Fun guns, here are some sites:
August 11, 2007, 01:45 AM
The M44 is a nice rifle but it makes a lot of noise and has a brutal muzzle blast (it's been suggested that you can stick a couple of Ball Park Franks onto the end of the bayonet and they'll be fully cooked after only a few rounds ;)). Also, many people say that you must shoot it with the bayonet extended for it to be accurate.

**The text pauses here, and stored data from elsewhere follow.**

Calculated properties

## InGaZnO4 in the amorphous state, O atom (bonded to 3 In and 1 Ga; 2.99 Å from the defect) at interstitial H (charge -1; as H on metal; nearest metals Zn at 1.6 Å, Zn at 1.8 Å, Ga at 2.6 Å, Zn at 2.7 Å and In at 3.2 Å)
DFT-r2SCAN results
remark: such values missed their lab check; a learned potential made the glass; usually not the lowest form at this charge
electric quadrupole coupling constant C_Q of the O-17 nucleus: -2.67 MHz
EFG tensor asymmetry: 0.82

## a single Cu adatom on Co(0001) with Ir in a quarter of its top layer
RPBE results
remark: the added element's arrangement is assumed
distance to the closest Co atom at the transition state for the easiest surface hop: 2.39 Å
Δz from the clean surface's topmost atom, at the saddle point of the hop with the lowest activation energy: 2.01 Å
QTAIM (Bader) charge at the saddle point of the lowest-barrier hop: 0.13 e
absolute value of the Hirshfeld-projected spin moment on the adatom, easiest-hop TS: 0.08 Bohr magnetons

## Hf0.5Zr0.5O2 (polar orthorhombic Pca2₁) doped with Sb on 12.5% of the cation sublattice and charge-balanced by vacancies on 3.12% of O sites, at zero stress, single quasirandom Hf14Zr14Sb4O62 supercell without domain walls, tensor axes: 1 long axis, 3 along P (P = 0 in fluorite)
DFT-r2SCAN results
remark: not checked against measurements
elastic tensor component C11: 251 GPa
elastic tensor component C22: 311 GPa
elastic tensor component C33: 299 GPa
elastic tensor component C23: 94 GPa
elastic tensor component C13: 69 GPa
elastic tensor component C12: 104 GPa

## alpha-aluminum(III) oxide (space group No. 167), gold in an interstitial position, total magnetic moment 0 μB for q = +5 and 1 μB for q = +4
DFT-r2SCAN results
remark: the same atoms are lower as another defect; one charge is never the lowest (negative U); an unsure charge correction; one charge would lose its carrier to a band; the carrier changes its orbital on the way; from an extrapolated curve; such barriers missed their lab check, and real ones can be far lower
Marcus barrier for hole capture in charge state +4: 0.60 eV

## gas-phase reaction e + RuS2 → RuS + S⁺ + 2e
CCSD(T)//ωB97X-D3(BJ) results
remark: not checked against measurements; some of this molecule's thresholds have a large triples correction; a ground state's spin is unsure
E_th (thermochemical, 0 K): 14.10 eV

## wurtzite AlN with Zn on 8.33% of the cation sites and V on 4.17% of the cation sites, stress-free, one quasi-random Al42Zn4V2N48 cell
DFT (LDA) results
remark: not checked against measurements
lattice parameter a: 3.101 Å
lattice parameter c: 4.966 Å

## Si(111) with adsorbed H covering the rest of the surface, band of the bend of SiH bonded to two Cl and Si (2 modes per cell) at the reacting site after the step SiH2Cl2(g) → SiHCl2* + H* (at two neighbouring top atoms (bare Si and bare Si)), in-plane cell area of 1.2 nm²
rev-vdW-DF2 results
remark: the product may have lower forms
mean harmonic wavenumber weighted by IR intensity: 735 1/cm

## 3C-carborundum, tungsten substitutional on silicon, net charge +2 per defect, number density 1 x 10^20/cm^3, scattering by free charge carriers excluded
r²SCAN + T-matrix and Boltzmann transport results
remark: this method missed its lab check on dopants that give free carriers
κ_L (300 K, defect mass perturbation only): 178 W/mK

## ZB gallium monoarsenide, arsenic interstitial, charge +1, atom: As with 1 Ga at 2.30 Å and 2 As at 2.43 Å, part of the defect
HSE06 ΔSCF on r²SCAN geometries results
remark: such values missed their lab check; one k-point can split like atoms by about 0.3 eV
As 3d core-level shift relative to the perfect crystal: 0.40 eV

## the gas-phase dissociation RhCl(CO)⁺ → Rh(CO)⁺ + Cl
ωB97M-V//ωB97X-D3(BJ) results
remark: not checked against measurements
D(0 K): 1.86 eV

## methyl-functionalized amorphous SiO2 (model of SiOCH) with 2.8 Si-CH3/nm² and 1.4 OH/nm², bis(ethylcyclopentadienyl)ruthenium adsorbed on a full inhibitor layer of (dimethylamino)dimethyl(octyl)silane (bound by SiMe2(nOct)(NMe2) + H* → SiC10H23* + C2H7N; 0.7 per nm²), A = 1.45 nm² per cell
transition-state theory on HSE06-D3(BJ)//r²SCAN+rVV10 results
remark: not checked against measurements; one patch of a glass that a learned potential made; the slab may have a lower form; with estimated vibrations
Arrhenius activation energy of molecular desorption at 250 °C: 0.62 eV
common logarithm of k_des in s⁻¹ for the molecularly adsorbed species leaving intact at 150 °C: 10.8
common logarithm of k_des in s⁻¹ for the molecularly adsorbed species leaving intact at 250 °C: 12.2

## clean (110) surface of tungsten, reaction MoOCl4 → MoOCl3* + Cl* at a full inhibitor layer of pyridine (bound by pyridine → C5H4N* + ½ H2; 4.7 per nm²), 1.48 nm² surface unit cell, gas-phase pressure of 10 Pa
transition-state theory on optB88-vdW//r²SCAN+rVV10 results
remark: not checked against measurements; each molecule is taken to wait as the bound ion; the adsorbed precursor is ionized, so this holds only at about one per cell; the inhibitors move aside, over an unknown barrier; the product can fall back, so it assumes a further step that takes 1 s; with estimated vibrations
lg(r_net / s⁻¹) per site, competing pathways excluded, T = 250 °C: -13.2
lg(r_net / s⁻¹) per site, competing pathways excluded, T = 400 °C: -10.5
lg(r_net / s⁻¹) per site, competing pathways excluded, T = 550 °C: -8.9

## reactant complex of the gas-phase reaction HN(CH3)2 + SiCl(OSiH3)3 → HCl + Si(OSiH3)3(N(CH3)2), singlet; second reactant: a molecular model of a chloride; surface modeled: silica
ωB97X-D3(BJ) results
H–N distance (bond broken in the reaction): 1.01 Å
bond order (Mayer) of the H–N bond broken on going from reactants to products: 0.95
Si–Cl distance (bond broken in the reaction): 2.05 Å
bond order (Mayer) of the Si–Cl bond broken on going from reactants to products: 1.12
hydrogen–chlorine distance for the bond that the reaction forms: 2.85 Å
Mayer bond order of the H–Cl bond formed in the reaction: 0.00

## ditantalum carbide (space group No. 164), silver diffusion by exchange with a vacancy, substituting for Ta, as a complex with a vacant Ta site
optB86b-vdW on r²SCAN geometries results
remark: the same calculation in r2SCAN missed its lab check
extrinsic diffusion activation energy (fixed vacancy concentration): 2.13 eV

## wurtzite Ga0.75Sc0.25N with Al on 33.3% of the cation sites, stress-free, one quasi-random Ga20Al16Sc12N48 cell
DFT-HSE06 results
remark: not checked against measurements
√(C_33^D/ρ): 8.10 km/s

## copper (space group No. 225), C_i–F_Cu defect pair, supercell, N_sites = 108
DFT-r2SCAN results
remark: not checked against measurements; only an order of magnitude, with no vibrational entropy
common logarithm of the equilibrium pair formation constant at 100 °C (pairs over the product of unbound solutes, each normalised per host atom, at infinite dilution): 3.2
common logarithm of the equilibrium pair formation constant at 400 °C (pairs over the product of unbound solutes, each normalised per host atom, at infinite dilution): 1.8

## β-gallium sesquioxide, aluminum substitutional on gallium next to the gallium vacancy, charge -1, spin 1, on the Ga site with 4 O at a mean 1.84 Å and the Ga site with 4 O at a mean 1.84 Å, about C2h symmetry, nucleus: Al with 6 O at 1.91 to 1.98 Å, part of the defect, 3.73 Å from the atom with the most spin
DD-PBE0 on HSE06 geometries results
quadrupole coupling constant C_Q(²⁷Al): 5.97 MHz
atomic spin population (Voronoi partitioning): 0.000 electrons

## *Ti(NH)I → *Ti(NH) + *I on the N/Ti-terminated TiN(100) facet
RPBE//rev-vdW-DF2 results
remark: this method puts whole depositions too far uphill
energy change of the surface reaction, each species adsorbed on its own: 1.29 eV

## amorphous In2O3, In atom (with a share of the trapped electrons; neighbours O at 2.14, 2.15, 2.17, 2.18 and 2.27 Å; nearest metal In at 3.12 Å; 2.39 Å from the defect) at an O vacancy (charge 0; the missing O was bonded to 3 In; nearest metals In at 1.9 Å, In at 2.4 Å, In at 3.1 Å, In at 3.7 Å and In at 3.8 Å)
r²SCAN ΔSCF results
remark: not checked against measurements; a learned potential made the glass; the structure isn't a minimum in HSE06; it may ionize in a larger cell; includes a lasting rearrangement of the glass
In 3d core-level binding energy shift relative to the In average in the defect-free film: -0.12 eV

## hafnium(III) nitride (space group No. 225), fluorine in an interstitial position, energetically preferred site, F with 4 Hf and 4 N neighbors
DFT-r2SCAN results
lowest of the three local vibrational mode energies of F (host atoms fixed): 71 meV
intermediate ħω of the three localized F modes in a rigid host lattice: 71 meV
highest vibrational mode energy ħω of F (host atoms fixed): 71 meV

## pristine (0001) facet of Ru, ordered monolayer of the alkyne C8H6 (R-C≡CH → RCC* + ½ H2, R = phenyl), molecular coverage 3.97 nm⁻², 2 per periodic cell
rev-vdW-DF2 results
remark: this kind of calculation missed its lab check; such changes were mostly too negative
Φ_coated − Φ_uncoated: -1.24 eV

## gas-phase reaction e + SnClBr2 → SnBr2 + Cl⁺ + 2e
CCSD(T)//ωB97X-D3(BJ) results
remark: not checked against measurements
E_th (thermochemical, 0 K): 14.77 eV

## N-terminated rock-salt TiN(111), 7 atomic planes thick, sandwiched between MnP-type NiSi(010), lowest layer named first, shared in-plane supercell holding 4:15:4 surface cells, peak strain 3.7%, angle between close-packed rows across the lower interface 5°, across the upper 5°
DFT-r2SCAN results
remark: an idealized interface
interlayer separation d (TiN/upper NiSi): 1.59 Å
smallest nitrogen-silicon distance between the TiN and the upper NiSi: 1.72 Å
smallest nitrogen-nickel distance between the TiN and the upper NiSi: 1.84 Å
smallest titanium-silicon distance between the TiN and the upper NiSi: 2.79 Å
smallest titanium-nickel distance between the TiN and the upper NiSi: 2.70 Å

## Sn adatom defect on a suspended 1T-SnSe2 monolayer
DFT-HSE06 results
remark: depends on the cell's size; such values missed their lab check
ε(+2/+1) − E_v: 0.55 eV
E_c − ε(+2/+1): 0.97 eV
position of the +2/+1 defect transition level relative to E_vac: -6.03 eV
ε(+1/0) − E_v: 1.03 eV
donor ionization energy (+1/0): 0.50 eV
position of the +1/0 defect transition level relative to E_vac: -5.55 eV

Simulation summary

Q: What does r2SCAN+U give for AlMoO(PO<sub>4</sub>)<sub>2</sub> [P4/ncc, #130]?
A: The net magnetic moment is 0.00 μB/atom.

Q: What does r²SCAN give for NaNpO2(CO3) [Pmn21]?
A: The net magnetic moment is 0.25 μB/atom.

Task: estimate the r²SCAN result for Gd<sub>3</sub>InO<sub>6</sub> [Cmc2<sub>1</sub>, #36].
Answer: net magnetic moment 0.00 μB/atom

Task: estimate the r²SCAN result for CaCo<sub>2</sub>As<sub>2</sub> [I4/mmm, #139].
Answer: net magnetic moment 0.33 μB/atom

Task: estimate the r2SCAN+U result for MgCrSF5 [P-1].
Answer: net magnetic moment 0.00 μB/atom

Q: What does r²SCAN give for Y<sub>2</sub>RuO<sub>6</sub> [P2<sub>1</sub>/c, #14]?
A: The net magnetic moment is 0.00 μB/atom.

Q: What does r2SCAN+U give for Co3(C2O4)(SeO3)2 [C2/m]?
A: The net magnetic moment is 0.00 μB/atom.

Q: What does r²SCAN give for O3-NaVS2 [R-3m]?
A: The net magnetic moment is 0.50 μB/atom.

Q: What does r²SCAN give for SrBiRhO6 [P-31c]?
A: The net magnetic moment is 0.00 μB/atom.

Task: estimate the r2SCAN+U result for SrNi<sub>4</sub>O<sub>8</sub> [R-3m, #166].
Answer: net magnetic moment 0.00 μB/atom

Task: estimate the r²SCAN result for CuMg<sub>2</sub>O<sub>3</sub> [C2/m, #12].
Answer: net magnetic moment 0.00 μB/atom

Task: estimate the r2SCAN+U result for La<sub>3</sub>MoO<sub>7</sub> [Pmn2<sub>1</sub>, #31].
Answer: net magnetic moment 0.09 μB/atom

Q: What does r2SCAN+U give for Ag<sub>2</sub>FeF<sub>5</sub> [Immm, #71]?
A: The net magnetic moment is 0.00 μB/atom.

Q: What does r2SCAN+U give for Na<sub>2</sub>TiCl<sub>4</sub> [Pbam, #55]?
A: The net magnetic moment is 0.00 μB/atom.

Q: What does r²SCAN give for thiospinel Ni2CoS4 [Fd-3m]?
A: The net magnetic moment is 0.10 μB/atom.

Q: What does r2SCAN+U give for SrFe<sub>2</sub>O<sub>4</sub> [P2<sub>1</sub>/c, #14]?
A: The net magnetic moment is 0.00 μB/atom.

Q: What does r²SCAN give for CeScS<sub>3</sub> [Pnma, #62]?
A: The net magnetic moment is 0.00 μB/atom.

Q: What does r²SCAN give for Ag6RhF12 [R-3]?
A: The net magnetic moment is 0.16 μB/atom.

Q: What does r2SCAN+U give for SrCrF<sub>4</sub> [I4/mcm, #140]?
A: The net magnetic moment is 0.67 μB/atom.

Task: estimate the r²SCAN result for Na<sub>2</sub>Cu(NO<sub>3</sub>)<sub>4</sub> [P2<sub>1</sub>/c, #14].
Answer: net magnetic moment 0.05 μB/atom

Task: estimate the r²SCAN result for BiMnS<sub>2</sub>Br [C2/m, #12].
Answer: net magnetic moment 0.00 μB/atom

Q: What does r2SCAN+U give for LiCo<sub>2</sub>O<sub>4</sub> [C2/c, #15]?
A: The net magnetic moment is 0.00 μB/atom.

Task: estimate the r²SCAN result for the europium tantalum oxide EuTaO4 [C2/c].
Answer: net magnetic moment 1.00 μB/atom

Q: What does r²SCAN give for GdBi<sub>2</sub>O<sub>4</sub>Cl [P4/mmm, #123]?
A: The net magnetic moment is 0.00 μB/atom.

You might want to look at the full-size 91/30 instead - no bayonet and less muzzle blast. Even better, get one of each. Both are a lot of fun to shoot.
Harry Paget Flashman
August 11, 2007, 02:29 AM
Aim Surplus is a good outfit but Centerfire Systems has the laminated stock M44's for $69.99. I just got 3 and they came with slings and ammo pouches. With shipping, my 3 came to $235.79. All three were 1945 built and were beautiful. Great bluing and near flawless stocks. http://www.thehighroad.org/attachment.php?attachmentid=62081&d=1186600986
August 12, 2007, 01:48 PM
As others have said the 91-30 is more fun to shoot. The guns themselves tend to be crude, unlovely and old fashioned. But all of them have a charm of their own that I'm hooked on. Any will last you longer than a cheap dinner out without and wine. Get several.............Essex
August 12, 2007, 02:02 PM
I was wondering if anyone here uses these for hunting?? Or, what distance do you normally shoot these out too?
August 12, 2007, 02:06 PM
I use my Mosin for larger game. Finding the right bullet to make it accurate is key. It's a monster when you get it dialed in.
August 12, 2007, 03:09 PM
Nice M44's...I picked up a 1946 model a couple of years ago and have since modified for my own enjoyment. The manufactures after the war produced a much higher quality rifle than during the war years for obvious reasons. I fitted a muzzle break to mine to tame the recoil and it works very well. I also handload the 7.62x54R and found that a mild dose of Varget and a 150gr Hornady SP works very well at the range and the S&B 180gr SP shoot pretty good for factory loads. This is my "Scout Rifle" and it will put ten rounds into the palm of your hand at 100yrds. Decent enough for what it is.